*REQUIREMENT:* List every measurement in feet or foot that the forum posts on working with Ipe give, and say what each one refers to.

If you don’t have to do 100s of boards and don’t mind a workout in between your sharpening, it can be a nice challenge to work Ipe with habd tools.

I made a mailbox last year (I’ll link to the forum thread from my PC..)

Grain direction is crucial, due to the hardness.

But it was fun and has held up well.

I second the glue up after cleaning with acetone. I used a PU-based wood glue.

 

Offline leakyroof

  • Posts: 2196
Re: Working with IPE in a non-decking application
« Reply #8 on: December 22, 2017, 04:34 PM »
Tom is right about the brads not entering the wood. I glued some 2x material for wide deck steps with titebondlll and dominoes and four years in the joints are tight.

It cuts well with sharp carbide tools but I suspect it would be very hard on hand plane blades so I would keep that to a minimum and completely avoid shooting endgrain.

Tinker type story: I live on a fairly busy two lane road and the county has taken out my mailbox when plowing snow. I built a cantilevered post assembly with a lee valley swing-away joint to save everything if the box got hit. That way, the post was on the safe side of my ditch. I buried an ipe 4x4 two feet into the ground and thought I was home free. The mailman loved it. Last year we were out of town for Christmas and when we got back I stopped at the end of the driveway to get the mail. My mailbox was gone, the post, hinge, counterweight behind the box extension, everything. The only thing left was a distorted two foot deep hole in the ground. There was also a bunch of plastic car parts spread all over: headlight assemblies and even a windshield wash fluid container. I finally found my stuff 50 feet down the ditch.

*GIVEN MATERIAL:*
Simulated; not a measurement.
{"formula": "BaMg2GaSi", "space_group": "I4mm", "property": "relaxed structure and formation energy", "method": {"name": "r²SCAN", "program": "dft", "known_error": "On alloys and other crystals with few anions or none in our tests, it missed measured formation enthalpies by 0.05 eV per atom and volumes by 1.5% on average. Its competing phases and elements may have used one too. Put on one zero, their energies agreed within 0.13 meV per atom in nine of ten, but about one magnetic run in fifty ended in another state."}, "notes": ["A learned potential took the relaxation's first steps, and DFT finished it. No distortion of lower symmetry was looked for, except any that an order of spins or orbitals brings, so the crystal may be unstable against one.", "The hull is built from a list of measured and predicted phases of these elements, in the same method. Most of those were relaxed by a learned potential and then loosely by DFT, which in a few left the potential's cell as it was.", "The states at the Fermi level are averaged over about 0.1 eV.", "The formation energy is relative to bcc Ba, hcp Mg, α-Ga and diamond Si.", "Our list of phases has no other structure of this formula, so none was compared."], "structure": {"cell": {"a": 4.644, "c": 11.496}, "sites": [["Ba", "2a", 0, 0, 0], ["Mg", "4b", 0, 0.5, 0.2453], ["Ga", "2a", 0, 0, 0.3877], ["Si", "2a", 0, 0, 0.6071]], "relaxed_in": "r²SCAN", "before_relaxation": {"source": "a calculated one from the Open Quantum Materials Database", "space_group": "I4mm", "cell": {"a": 4.644, "c": 11.596}, "sites": [["Ba", "2a", 0, 0, 0], ["Mg", "4b", 0, 0.5, 0.2452], ["Ga", "2a", 0, 0, 0.3882], ["Si", "2a", 0, 0, 0.6086]]}}, "values": {"formation_energy_eV_per_atom": -0.404, "energy_above_hull_meV_per_atom": 0, "cohesive_energy_eV_per_atom": 3.0, "band_gap_eV": 0.0, "states_at_fermi_level_per_eV_per_atom": 0.3, "unenhanced_sommerfeld_coefficient_mJ_per_K2_per_mol_of_atoms": 0.72, "density_g_per_cm3": 3.8, "volume_Å3_per_atom": 24.8, "magnetic_order": "none", "dimensions_of_bonding": 3, "is_polar": true, "nearest_neighbours_Å": {"Ga–Si": 2.52, "Mg–Si": 2.81, "Ba–Si": 3.51}, "neighbours": {"Ba": "4 Si at 3.51 Å, 4 Ga at 3.53 Å and 8 Mg (4 at 3.65 and 4 at 3.74 Å)", "Mg": "2 Si at 2.81 Å, 2 Ga at 2.84 Å, 4 Mg at 3.28 Å and 4 Ba (2 at 3.65 and 2 at 3.74 Å)", "Ga": "1 Si at 2.52 Å, 4 Mg at 2.84 Å and 4 Ba at 3.53 Å", "Si": "1 Ga at 2.52 Å, 4 Mg at 2.81 Å and 4 Ba at 3.51 Å"}, "lowest_mixture_of_other_formulas": [{"formula": "BaMg2Ga2", "space_group": "I4/mmm", "share_of_atoms": 0.4, "formation_energy_eV_per_atom": -0.389, "structure_is_from": "OQMD"}, {"formula": "BaMg4Si3", "space_group": "P4/mmm", "share_of_atoms": 0.384, "formation_energy_eV_per_atom": -0.339, "structure_is_from": "the Materials Project"}, {"formula": "BaMgSi", "space_group": "P4/nmm", "share_of_atoms": 0.144, "formation_energy_eV_per_atom": -0.477, "structure_is_from": "the Materials Project"}, {"formula": "Ba3Ga5Si", "space_group": "P-62m", "share_of_atoms": 0.072, "formation_energy_eV_per_atom": -0.585, "structure_is_from": "our own calculations"}], "energy_above_that_mixture_meV_per_atom": -7}, "notes_on_the_results": {"notes": ["The relaxed crystal is itself among the listed phases, one from OQMD.", "No moments survive from a start with parallel spins."]}, "run_times": {"relaxation_and_ground_state": ["The learned potential PET-MAD, first guess at the structure, which DFT may not use (5 atoms): 14 s on 4 vCPUs (AMD EPYC).", "r²SCAN single point, 4 runs (5 atoms): from 4 s (243 k-points, light settings) to 10 s (243 k-points, spin-polarised, light settings) on 4 vCPUs, summing to 28 s.", "r²SCAN relaxation (5 atoms, 288 k-points, 5 steps): 12 s on 4 vCPUs (Intel Xeon Platinum 8488C).", "r²SCAN single point with band energies (5 atoms, 400 k-points, bands at 153 k-points): 9 s on 4 vCPUs (AMD EPYC 9R45).", "Together these used 4.2 vCPU-minutes."]}}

*SOLUTION FOR THIS PROBLEM:*
- Two feet: how far into the ground the ipe 4x4 was buried
- Two foot: the depth of the distorted hole left in the ground
- 50 feet: how far down the ditch the stuff was found